Categories: Museums & Galleries

African American Civil War Museum

The African American Civil War Museum is dedicated to preserving and telling the stories of the United States Colored Troops involvement in the American Civil War. It’s an important story that has been long overlooked in the story of that epic conflict. The museum is paired with the African American Civil War Memorial directly across the street.

It’s a relatively small and recent museum and not especially well known–at least, not compared to the city’s world-famous museums a couple of miles down the road.1 But the story it tells is both important and unique, attempting to reinsert the history of the service of hundreds of thousands of soldiers of African American, hispanic, and European descent who served in the United States Colored Troops back into the broader story of the American Civil War.
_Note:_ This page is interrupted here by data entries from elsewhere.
DFT results

At the RPBE//rev-vdW-DF2 level, the reaction Mo(CH2CHCH2)Cp(CO)2* → Mo(CH2CHCH2)(CO)2* + (Cp)* on Mo(110) precovered with 1.7 CH2CHCH2 per nm² (1.75 nm² cell) (remark: a lower path may have been missed; only an estimate, as no saddle converged; DFT didn't follow the whole path) shows a transition-state level on the energy profile, with the gas-phase reactant as zero of 0.97 eV.
At the optB88-vdW//r2SCAN+rVV10 level, the reaction [C2H5S]* + HfCp(NMe2)3 → NMe2* + [C2H5S]Hf(C5H5)(NMe2)2 (HfCp(NMe2)3 = (cyclopentadienyl)tris(dimethylamido)hafnium) at a full inhibitor layer of ethanethiol (bound by EtSH + OH* → C2H5S* + H2O; 3.3 per nm²) on amorphous HfO2 film surface with an areal OH density of 6.7/nm² (1.19 nm² cell) (remark: not checked against measurements; one patch of a glass that a learned potential made) shows a reaction energy from the separated reactants to the adsorbed products of -0.74 eV.
According to ωB97M-V/C-PCM//B3LYP-D4 with no outer waters, the aqueous equilibrium [CoF3(H2O)3] + F⁻ ⇌ [CoF4(H2O)2]⁻ + H2O (remark: the same calculation in ωB97M-V/SMD missed its lab check) has a log K for binding at 25 °C of 13.3.
At the rev-vdW-DF2 level, *PH3 → *PH2 + *H on theta-CuAl2(001) (Al-terminated) (remark: this method missed its lab check) shows a forward barrier Ea,fwd, referenced to the adsorbed reactant of 0.58 eV and a transition-state level on the energy profile, with the gas-phase reactant as zero of 0.06 eV.
At the r2SCAN level, a Ga atom (bonded to 4 O at 1.83 to 1.90 Å) (the lower in coupling of 2 such) in amorphous InGaZnO4 of low density (5.53 g/cm³) (defect-free, quenched sample 5) (remark: such values missed their lab check; a learned potential made the glass) shows a ⁷¹Ga quadrupole coupling C_Q (eQV_zz/h) of -15.5 MHz and an electric-field-gradient (EFG) asymmetry η of 0.63.
At the harmonic transition-state theory on RPBE//rev-vdW-DF2 level, the dissociation of adsorbed BCl3 into adsorbed BCl2 and Cl on Co(0001) shows a log10 kf(200 °C) in s⁻¹ of 11.8, a log10 kf(300 °C) in s⁻¹ of 11.9, a log10 kf(400 °C) in s⁻¹ of 12.1, a base-10 logarithm of the per-site reverse rate constant in s⁻¹ at 300 °C and unit coverages of 7.1 and a log10 of the reactive sticking coefficient at 300 °C of -5.0.
At the rev-vdW-DF2//r2SCAN+rVV10 level, Ta(NtBu)(NEt2)3 adsorbed on β-Si3N4(0001) with 6.0 OH and 6.0 NH per nm² (coverage 0.67 per nm², reacted: TaC16H40N4 (with H from the surface, unbound)) (remark: not checked against measurements; the surface is metastable, as it has a lower form; other products may be lower) shows a ΔE_ads, reactive, from the gas phase (exothermic < 0) of -1.31 eV.
At the HSE06//r2SCAN+rVV10 level, the removal of one surface atom as SiF2(g) on Si(100) 2×1 with each dimer OH-capped on one atom and H-capped on the other, the OH-capped atoms all on the same side of the row, and 3.4 F per nm² substituted for OH (1.18 nm² cell) (remark: not checked against measurements; an upper bound) shows a lowest removal energy found among the sites, with any ligands supplied by the surface of 5.12 eV.
According to HSE06, Zn at the In position paired with a H interstitial defect in bixbyite indium sesquioxide (space group Ia-3, cubic) (charge +1, spin 1/2, on the In site with 6 O at a mean 2.19 Å, about C1 symmetry, nucleus: In with 6 O at 2.12 to 2.27 Å, 2.27 Å from the atom with the most spin) has a ¹¹⁵In nuclear quadrupole coupling constant of 190 MHz, an EFG asymmetry (Vxx − Vyy)/Vzz of 0.48, a site spin magnetisation (Voronoi-cell integration) of -0.005 electrons, a local s-channel spin population (PAW-sphere projection) of -0.002 electrons, a site-projected net spin of p character (PAW sphere) of -0.005 electrons and a d contribution to the site's PAW-sphere spin magnetisation of -0.001 electrons.
According to ωB97M-V/C-PCM//B3LYP-D4, the reaction Si(OH)3-OH + HF + H3O⁺ (Si–O cleavage, aq) (3 further explicit waters, etchant at 1 mol/L, its parts already together, associative path) (remark: this method missed its lab check) has a Gibbs energy of activation at 25 °C taken as the largest increase from the reactants or any preceding minimum of 66.6 kJ/mol and a decadic logarithm of the Eyring–Polanyi rate per bond in s⁻¹ at 25 °C with the pre-formed etchant complex at 1 mol dm⁻³ of 1.1.
According to transition-state theory on rev-vdW-DF2//r2SCAN+rVV10, the reaction nPrCOOH → C4H7O2* + H* (by C-H scission; nPrCOOH = butanoic acid) on bare W(110) slab (1.13 nm² cell, gas at 10 Pa) (remark: this method missed its lab check on sticking probabilities; the adsorbed molecule has a nearly broken bond) has an Ea(from adsorbed state, 250 °C) in the Arrhenius rate law of 0.49 eV and a log10 of the surface reaction rate constant relative to the adsorbed state, k in s⁻¹, T = 250 °C of 8.7.
At the ωB97M-V//r2SCAN+rVV10 level, the reaction C-H* + RuO4 → C-(RuO4·H)* at a full inhibitor layer of (dimethylamino)trimethylsilane (bound by SiMe3(NMe2) + H* → SiC3H9* + C2H7N; 0.7 per nm²) on methylated a-SiO2 (SiOCH model) with 2.8 Si-CH3 and 1.4 OH per nm² (1.45 nm² cell) (remark: not checked against measurements; its electronic state is in doubt; one patch of a glass that a learned potential made; the slab may have a lower form) shows a transition-state energy referenced to the reactants at infinite separation of 0.80 eV, an ETS − EIS, with the adsorbed state as initial state (IS) of 1.38 eV and a ΔETS = ETS(with inhibitor) − ETS(without inhibitor), best site on each surface of 0.01 eV.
Computed values

## B2 MgAg
rev-vdW-DF2 results
a-axis length: 3.308 angstrom
observed: a = 3.287 Å (CsCl type (B2))

## Cu6Sn5 (C2/c)
optB86b-vdW results
heat of formation: -0.03 eV per atom
observed: formation enthalpy = -77.4 kJ/mol, or -0.07293 eV/atom (η', 298 K)

## CdCl2-type CoCl2 (R-3m)
LAK results
atomic volume: 21.7 Å3/atom
observed: volume = 21.09 Å³/atom (diffraction)

## zircon-type ZrSiO4
r2SCAN+rVV10 results
static dielectric constant ε_0: 12.2
observed: static permittivity = 12 (tetragonal)

## triclinic Ce6Si4S17 (P-1)
r2SCAN+D4 results
atomic volume: 23.5 Å3/atom
observed: volume = 23.41 Å³/atom (diffraction)

## AgGaTe2 (I-42d)
PBE results
calculated E_g: 0.18 eV
observed: band gap = 1.32 eV

## 2H-MoSe2
BEEF-vdW results
calculated minimum vertical gap between the valence and conduction bands: 1.37 eV
observed: smallest direct gap = 1.55 eV (single crystal, 300 K, A exciton transition energy, exciton binding not added, piezoreflectance)

## orthorhombic Th2S3 (Pnma)
RPBE results
atomic volume: 23.9 Å3/atom
observed: volume = 23.61 Å³/atom (diffraction)

## alpha-Sr3(PO4)2
r2SCAN0 results
elastic constant C33: 211 GPa
elastic constant C44: 50.2 GPa
elastic constant C66: 48.7 GPa

## tetragonal Zr2Co (I4/mcm)
HSEsol results
remark: in its own antiferromagnetic order
net magnetic moment μ: 0.00 μ_B/atom

## chalcopyrite AgAlSe2
rev-vdW-DF2 results
heat of formation: -0.60 eV per atom

## zircon-type YVO4, at the r²SCAN equilibrium geometry
PBEsol results
remark: on the structure from r²SCAN
clamped-ion dielectric permittivity ε(∞): 4.27

## elpasolite Cs2AgBiCl6, cell and ions relaxed in r2SCAN+rVV10
an optimally tuned hybrid with spin-orbit coupling results
calculated minimum vertical gap between the valence and conduction bands: 3.85 eV

## tetragonal SrCu2O2 (I4_1/amd)
rev-vdW-DF2 results
atomic volume: 14.7 Å3/atom

## α-GaTe
r2SCAN, corrected for spin-orbit coupling results
heat of formation: -0.44 eV per atom
observed: formation enthalpy = -78 kJ/mol, or -0.40421 eV/atom (298 K, calorimetry)

## orthorhombic AgNbO3 (Pbcm)
vdW-DF-cx results
heat of formation: -1.94 eV per atom

## tetragonal NaInTe2 (I4/mcm), cell and ions relaxed in r2SCAN+rVV10
G0W0 from PBE results
calculated minimum vertical gap between the valence and conduction bands: 1.67 eV

## dolomite CaMg(CO3)2 (R-3)
PBE0 results
calculated minimum vertical gap between the valence and conduction bands: 8.52 eV

## trigonal Li2ZrF6
rev-vdW-DF2 results
remark: without LO-TO splitting
highest optical phonon frequency at Γ: 566 cm⁻¹

## GaAs
vdW-DF3-opt2 results
a-axis length: 5.704 angstrom
observed: a = 5.654 Å (zinc blende, 300 K)

## orthorhombic BiO(IO3) (Pca2_1), cell and ions relaxed in r2SCAN+rVV10
CAM-B3LYP results
calculated E_g: 6.45 eV
observed: optical gap = 3.27 eV (indirect, hydrothermal photocatalyst powder, UV-vis diffuse reflectance Tauc)

## orthorhombic CaCl2 (Pnnm)
BEEF-vdW results
a-axis length: 6.364 angstrom
lattice constant b: 6.608 angstrom
unit-cell parameter c: 4.214 angstrom
observed: a = 6.261, b = 6.429, c = 4.167 Å (298 K, X-ray powder diffraction, on the paper's own axes)

## LuCoC2 (Amm2)
AM05 results
a-axis length: 3.400 angstrom
lattice constant b: 4.443 angstrom
unit-cell parameter c: 5.856 angstrom
observed: a = 3.421, b = 4.488, c = 5.989 Å (295 K, powder X-ray diffraction, on the paper's own axes)

## α-Al2O3 (R-3c)
revTPSS results
longitudinal sound speed c_l: 10.7 km s⁻¹
transverse sound velocity v_t: 6.27 km s⁻¹
Debye temperature (Θ_D): 1008 K
observed: longitudinal speed of sound = 11.1 km/s (sapphire, single crystal), transverse speed of sound = 6200 m/s (ceramic, 293 K, 99.8% Al2O3, 0.2% MgO, 96% dense), Debye temperature = 1033 K (corundum, 298 K, from elastic constants)

## hexagonal Ce3Ga3Ge2O10S3 (P-62c)
optB88-vdW results
heat of formation: -2.26 eV per atom

## CaAlSiN3 (Cc)
SCAN results
heat of formation: -1.55 eV per atom

## Heusler Fe2VSn
HSE06+D3 results
heat of formation: -0.01 eV per atom

## chalcopyrite LiGaTe2 (I-42d)
optB86b-vdW results
a-axis length: 6.352 angstrom
unit-cell parameter c: 11.876 angstrom
observed: a = 6.338, c = 11.701 Å (chalcopyrite, 300 K, powder XRD)

## spinel ZnCr2O4
r2SCAN+D3 results
calculated minimum vertical gap between the valence and conduction bands: 2.65 eV

## tetragonal CsAuBr3 perovskite (I4/mmm)
r2SCAN0 results
atomic volume: 35.5 Å3/atom

## eulytine (Bi4Si3O12)
revPBE results
atomic volume: 15.6 Å3/atom
observed: volume = 14.38 Å³/atom (diffraction)

## TiFe (Pm-3m)
LAK results
spin magnetic moment of Ti: 1.15 μ_B
spin magnetic moment of Fe: 2.60 μ_B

Calculated properties

With PET-OMAD-S (machine-learned potential), we obtain for Li3Au (space group Fm-3m) a shear modulus (Hill average) of 12.13 GPa, a Young's modulus (Hill average) of 32.80 GPa, an elastic constant C11 of 40.55 GPa, an elastic constant C12 of 35.14 GPa, an elastic constant C44 of 28.75 GPa and a Poisson's ratio (Hill average) of 0.352.
Calculations on BN (space group F-43m) with AM05 yield a calculated band gap of 4.30 eV. In experiments on BN (F-43m), the band gap is 6.4 eV (zincblende, 300 K).
Calculations on MnTe (space group P6_3/mmc) (16 GPa) with DFT (PBE) (remark: doubtful: a missing or small moment may come from starting with too little spin, or none) yield a density of states at the Fermi level of 0.818 states/eV per atom and a mean Fermi velocity of 3.566 10⁵ m/s.
Calculations on PtNi3GeSi3 (space group Pm) with DFT (PBEsol) yield a mean distance from the Pt site to its 10 nearest neighbours of 2.583 Å.
Calculations on In4GaAs3Sb2 (space group Cm) (under biaxial strain of +0.8% in the (010) plane) with DFT (PBEsol) yield a lattice constant a of 14.61 Å, a lattice constant b of 4.346 Å, a lattice constant c of 10.76 Å, a density of 5.570 g/cm³, a mean distance to the nearest neighbour of 2.624 Å and a shortest distance from Sb to its first shell of neighbours of 2.668 Å.
Calculations on KYPt2Bi2 (space group Pmm2) with DFT (PBE) yield a volume of 26.2 Å³ per atom.
With PBE0, we obtain for RbSnBr3 (space group Pm-3m) (+1% biaxial strain in the (111) plane, other dimensions held) a calculated band gap of 2.20 eV.
Calculations on CdSn5Se6 (space group Cmm2) with DFT-LDA yield a lattice constant a of 7.360 Å, a lattice constant b of 21.45 Å, a lattice constant c of 3.873 Å, a density of 6.407 g/cm³ and a mean distance to the nearest neighbour of 2.808 Å.
With HSE06@PBE, we obtain for MgIr2O4 (space group Fd-3m) (under biaxial strain of +1% in the (001) plane) a calculated smallest direct gap of 2.653 eV.
Calculations on 3R-CuAlO2 with r2SCAN meta-GGA yield a calculated smallest direct gap of 2.898 eV.
With r2SCAN meta-GGA, we obtain for Sn2ZrTiO6 (space group Pmm2) (-3% uniaxial strain along [010]) (remark: doubtful) a hole mass (harmonic mean over directions) of 0.487 m_e.
With DFT (PBE), we obtain for ZnSiN2 (space group R3m) (uniaxially strained by -2.25% along [11-20]) a volume of 10.7 Å³ per atom.
With r²SCAN+rVV10, we obtain for a sheet of TiVPbS6 (on the lattice of TiVSnS6) a work function of 6.12 eV.
Calculations on PtSi (space group P2_13) with DFT (PBEsol) yield a density of 12.60 g/cm³, a mean distance to the nearest neighbour of 2.446 Å, a lattice constant a of 4.900 Å and a mean distance from the Pt site to its 7 nearest neighbours of 2.613 Å. In experiments on PtSi (MnP type, Pnma), the density is 12.394 g/cm³ (X-ray density).
Calculations on Sb2Se3 (space group Pnma) with CHGNet 0.3.0+D3(BJ) (machine-learned potential) yield a volume of 24.5 Å³ per atom. Measurements on it find a volume of 27.09 Å³/atom (diffraction).
With DFT (PBE), we obtain for NaLiZr4O8 (space group F-43m) a volume of 13.8 Å³ per atom.
Calculations on In8N5P3 (space group P3m1) with r2SCAN meta-GGA yield a lattice constant a of 3.772 Å, a lattice constant c of 24.66 Å, a density of 5.911 g/cm³ and a mean distance to the nearest neighbour of 2.266 Å.
With PBE+U, we obtain for GdVO3 (space group P2_1/c) a magnetic moment of 0.00 μB per atom.
With PET-OMat-S+D3(BJ) (machine-learned potential), we obtain for ordered W0.25Mo0.75S2 (space group Cmcm) a volume of 17.5 Å³ per atom.
With r2SCAN meta-GGA, we obtain for Nb5C6 (space group P6_3/mcm) a lattice constant a of 5.499 Å, a lattice constant c of 10.10 Å, a density of 6.741 g/cm³ and a mean distance to the nearest neighbour of 2.212 Å.
Calculations on Ti3NbC4 (space group R-3m) with MACE-MPA-0 (machine-learned potential) (remark: without LO-TO splitting) yield a highest zone-center phonon of 708 cm⁻¹.
With DFT-LDA, we obtain for RhMnS4 (space group P2_1/c) (remark: doubtful) a density of states within about 0.4 eV of the Fermi level of 0.181 states/eV per atom.
Calculations on ordered Sn1.5Ge0.5C (space group I-4m2) (uniaxially strained by +2% along [110]) with PET-OMAD-S (machine-learned potential) yield an energy relative to the unstrained cell of 2.407 meV/atom and a uniaxial stress, positive in tension of 1.987 GPa.
With DFT (PBE), we obtain for a two-dimensional structure of HfTiS2Se2 (+0.5% uniaxial strain along the shortest lattice vector) (remark: doubtful) an ionization energy of 5.67 eV.
Calculations on IrCu4Al7 (space group Pmmm) with r2SCAN meta-GGA (remark: doubtful: it includes the strain energy of another functional's geometry) yield a formation energy of -0.21 eV per atom.
With DFT (PBE), we obtain for AgTaP2 (space group R-3m) a density of states within about 0.2 eV of the Fermi level of 0.358 states/eV per atom and a mean Fermi velocity of 3.811 10⁵ m/s.
With PW91, we obtain for Li2PdIn (space group F-43m) (remark: without LO-TO splitting) a highest zone-center phonon of 379 cm⁻¹.
With rev-vdW-DF2, we obtain for rock-salt LiCl (space group Fm-3m) a volume of 16.7 Å³ per atom. In the lab, LiCl (Fm-3m) shows a volume of 17.00 Å³/atom (diffraction).
Calculations on MoSeTe (space group P-6m2) (under biaxial strain of -1.5% in the (0001) plane) with PBE+D3(BJ) yield a strain normal to the (0001) plane of 0.657 %.
With PW91, we obtain for CdPbSeTe (space group Pmm2) a calculated band gap of 0.47 eV.
With HSE06 hybrid DFT, we obtain for a two-dimensional structure of InOCl a calculated smallest direct gap of 4.223 eV.
Calculations on Hf2N2S (space group Immm) with GW (G0W0@PBEsol) yield a calculated band gap of 2.99 eV.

DFT results

When tetragonal tricobalt phosphide (space group No. 129) is calculated with GGA-PBEsol, the crystallographic density Dx is 7.92 g/cc, the energy above the convex hull of competing phases is 34 meV atom⁻¹ and the total density of states (TDOS) at EF is 0.70 per eV per atom.

When orthorhombic AgInGa2As2S2 (space group No. 25) is calculated with HSE, the atomic volume is 24 Å³ per atom.

We ran r²SCAN on tetragonal Zr2Nb2In (space group No. 129) and found that its E_f is -0.2 eV/atom.

We ran Boltzmann equation in the hybrid HSE06 on rhombohedral LuV(BO3)2 (space group No. 148) (temperature: 300, grain: 50) (remark: without scattering by spins) and found that its mean phonon thermal conductivity at 300 K from Boltzmann transport with the HSE06 hybrid functional is 10.63 W m-1 K-1, its HSE06 Boltzmann-transport lattice thermal conductivity κl along the poorest-conducting direction at 300 K is 9.51 W m-1 K-1, its lattice thermal conductivity anisotropy ratio κ_max/κ_min at 300 K (BTE, HSE06) is 1.18 and its isotropically averaged κph for 50 nm grains at 300 K at the HSE06 level is 4.9 W m-1 K-1.

When triclinic Rb2GeH2 (space group No. 2) is calculated with r²SCAN (remark: the magnetic order is undecided), the total magnetic moment per atom is 0.0 μ_B/atom.

When AlGeSe (space group R-3m) is calculated with AMSET (on HSE06's bands), the electron mobility (μe) in the PD is 145.3 cm²/(V s) and the photodiode hole mobility μh is 360.8 cm²/(V s).

We ran Boltzmann equation in PET-OMat, on a structure that the potential relaxed and DFT didn't on orthorhombic GdYThO2NH3 (space group No. 44) (temperature: 300) and found that its wave-like tunneling fraction of κL at 300 K from the Boltzmann transport equation with a machine learning potential is 0.93 %, its relative weight of the four-phonon channel in the scattering of phonons that carry heat, from MLIP-based Boltzmann transport at 300 K is 4.9 %, its phonon mean free path at 50% cumulative lattice thermal conductivity at 300 K (BTE, machine-learning potential) is 100.3 nm, its κL along a at 300 K (MLIP, BTE) is 16.82 W m-1 K-1, its lattice thermal conductivity along the b axis at 300 K from the Boltzmann transport equation with a machine-learning potential is 14.32 W m-1 K-1 and its c-axis κ_lat at 300 K from Boltzmann transport with a machine-learned force field is 9.96 W m-1 K-1.

When monoclinic Tl2CuCdScTe4 (space group No. 8) is calculated with strained cells' stresses (r2SCAN), the longitudinal modulus used as AMSET input is 49 GPa.

When hexagonal Ta3WN4 (space group No. 187) is calculated with r²SCAN, the crystallographic density Dx is 15.32 g/cc, the energy above the convex hull of competing phases is 96 meV atom⁻¹, the atomization energy per atom is 7.42 eV/atom and the total density of states (TDOS) at EF is 0.37 per eV per atom.

We ran r2SCAN+rVV10 on MgAlBiTe (space group R3m) and found that its E_f is -0.5 eV/atom.

We ran r²SCAN on the (120) surface of orthorhombic ordered Ge0.25Si0.75 (space group No. 33) and found that its surface energy σ is 1.2 J/m2.

When LiBO2 (space group I-42d) (temperature: 300) is calculated with Boltzmann equation in PET-MAD, on a structure that the potential relaxed and DFT didn't, the wave-like tunneling fraction of κL at 300 K from the Boltzmann transport equation with a machine learning potential is 2.00 %, the relative weight of the four-phonon channel in the scattering of phonons that carry heat, from MLIP-based Boltzmann transport at 300 K is 3.0 %, the phonon mean free path at 50% cumulative lattice thermal conductivity at 300 K (BTE, machine-learning potential) is 62.1 nm, the κL along a at 300 K (MLIP, BTE) is 32.84 W m-1 K-1, the lattice thermal conductivity along the b axis at 300 K from the Boltzmann transport equation with a machine-learning potential is 32.84 W m-1 K-1 and the c-axis κ_lat at 300 K from Boltzmann transport with a machine-learned force field is 30.92 W m-1 K-1.

When the (120) surface of monoclinic Tl2SrSb4Si4O20 (space group No. 7) is calculated with r2SCAN+rVV10 (remark: may be polar), the surface energy σ is 1.3 J/m2.

We ran r²SCAN on tetragonal Y4ZrRuRhN (space group No. 107) and found that its shear modulus G is 46 GPa and its modulus of elasticity is 120 GPa.

We ran HSE on rhombohedral Li3Sc4Ni4Zn3Sb7 (space group No. 146) and found that its atomic volume is 19 Å³ per atom.

We ran HSE on rhombohedral SbSiTe3 (space group No. 148) and found that its calculated electronic band gap is 0.9 eV. When it is measured, the band gap is 0.6 eV (powder, optical absorption edge).

When NaCuMgTiO4 (space group P21/m) is calculated with r2SCAN+U, the total magnetic moment per atom is 0.0 μ_B/atom.

We ran HSE on cubic TlAlF6 (space group No. 225) and found that its calculated electronic band gap is 5.3 eV.

When Cu2HgZnBr6 (space group C2) is calculated with r2SCAN+rVV10, the bulk modulus is 25 GPa.

When tetragonal Co2TeO6 (space group No. 136) is calculated with HSE, the calculated minimum direct band gap is 2.94 eV and the calculated Eg (with SOC) is 2.93 eV.

When monoclinic Cu3In2AlO6 (space group No. 12) is calculated with r²SCAN, the crystallographic density Dx is 6.10 g/cc, the energy above the convex hull of competing phases is 46 meV atom⁻¹ and the atomization energy per atom is 4.71 eV/atom.

When CsTaN2 (space group I-42d) is calculated with r²SCAN, the crystallographic density Dx is 6.66 g/cc, the energy above the convex hull of competing phases is -250 meV atom⁻¹ and the atomization energy per atom is 5.68 eV/atom.

When monoclinic La2RuN3 (space group No. 15) is calculated with r2SCAN+rVV10, the atomic volume is 15 Å³ per atom.

When LiC (space group Cmcm) is calculated with r²SCAN, the total magnetic moment per atom is 0.0 μ_B/atom.

When rhombohedral Ca4LaN3 (space group No. 166) is calculated with vdW-DF-cx, the E_f is -1.0 eV/atom.

When rhombohedral phosphorus trifluoride (space group No. 160) is calculated with HSE06+D3, the calculated electronic band gap is 7.2 eV.

We ran Boltzmann equation in r2SCAN, with Cu's mass set to 6.9 on tetragonal CuBe2AlS4 (space group No. 82) (temperature: 300, grain: 20, mass of: Cu, mass: 6.9) and found that its direction-averaged κL (20 nm grains, 300 K, r²SCAN phonon BTE, one element's mass changed) is 8.35 W m-1 K-1.

We ran r2SCANh on monoclinic Ca4MgAl10C10 (space group No. 12) and found that its atomic volume is 13 Å³ per atom.

When YNbO4 (space group P2/c) is calculated with HSE, the calculated electronic band gap is 5.0 eV. Experiment gives YNbO4 (monoclinic fergusonite, C2/c) a band gap of 4.55 eV (powder, UV-vis diffuse reflectance).

We ran r²SCAN on the (211) surface of cubic BeS3 (space group No. 217) (remark: may be polar) and found that its surface energy σ is 0.3 J/m2.

We ran r²SCAN on monoclinic Mg2HgZnSb4 (space group No. 7) and found that its total magnetic moment per atom is 0.0 μ_B/atom.

We ran r²SCAN on the (100) surface of CaIn4Te3 (space group I4/mcm) and found that its surface energy σ is 0.3 J/m2.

And we’re not talking about only a few soldiers. There were 209,145 members of the United States Colored Troops (their names are listed on the memorial across the street), so it’s a massive collective experience, and their involvement contributed to the course of the war to an extent that has often been under appreciated.

There are relatively few artifacts on display. Instead, the museum relies heavily only informational panels of text and illustrations. But the panels are unusually well done and have been created thoughtfully and with high production values, making them more engaging than simple walls of text.

Photos of the African American Civil War Museum

The main entrance is down an alleyway next to a building. Photo by David Coleman

A model of Camp Barker, a Civil War era military barracks that became a contraband refugee camp. It was occupied from 1862-63 and located on the north edge of Washington DC. Photo by David Coleman

Photo by David Coleman

Much of the museum consists of wall panels of text and illustrations and map, but they’re of unusually high quality. Photo by David Coleman

There are relatively few historical artifacts on display, but these shackles are among them. Photo by David Coleman

Photo by David Coleman

The small gift shop (more of an alcove). Photo by David Coleman

Photo by David Coleman

A stage area inside the museum. Photo by David Coleman

Photo by David Coleman

What to Know Before You Go

It’s a relatively small museum, and you can comfortably take in inside an hour or two.

It’s located across the street from the African American Civil War Memorial in northwest Washington DC in the U Street neighborhood. Visiting that memorial is a natural complement to visiting the museum.

For hours and special events, consult the museum’s official website.

There is street parking nearby, but availability varies widely depending on time of day and even day of the week. A far more convenient option is to go by metro–an entrance to the U Street station is directly across the street, in the plaza for the memorial.


  1. The museum was established in its current space in 2011, but it occupied other spaces before that since the late 1990s.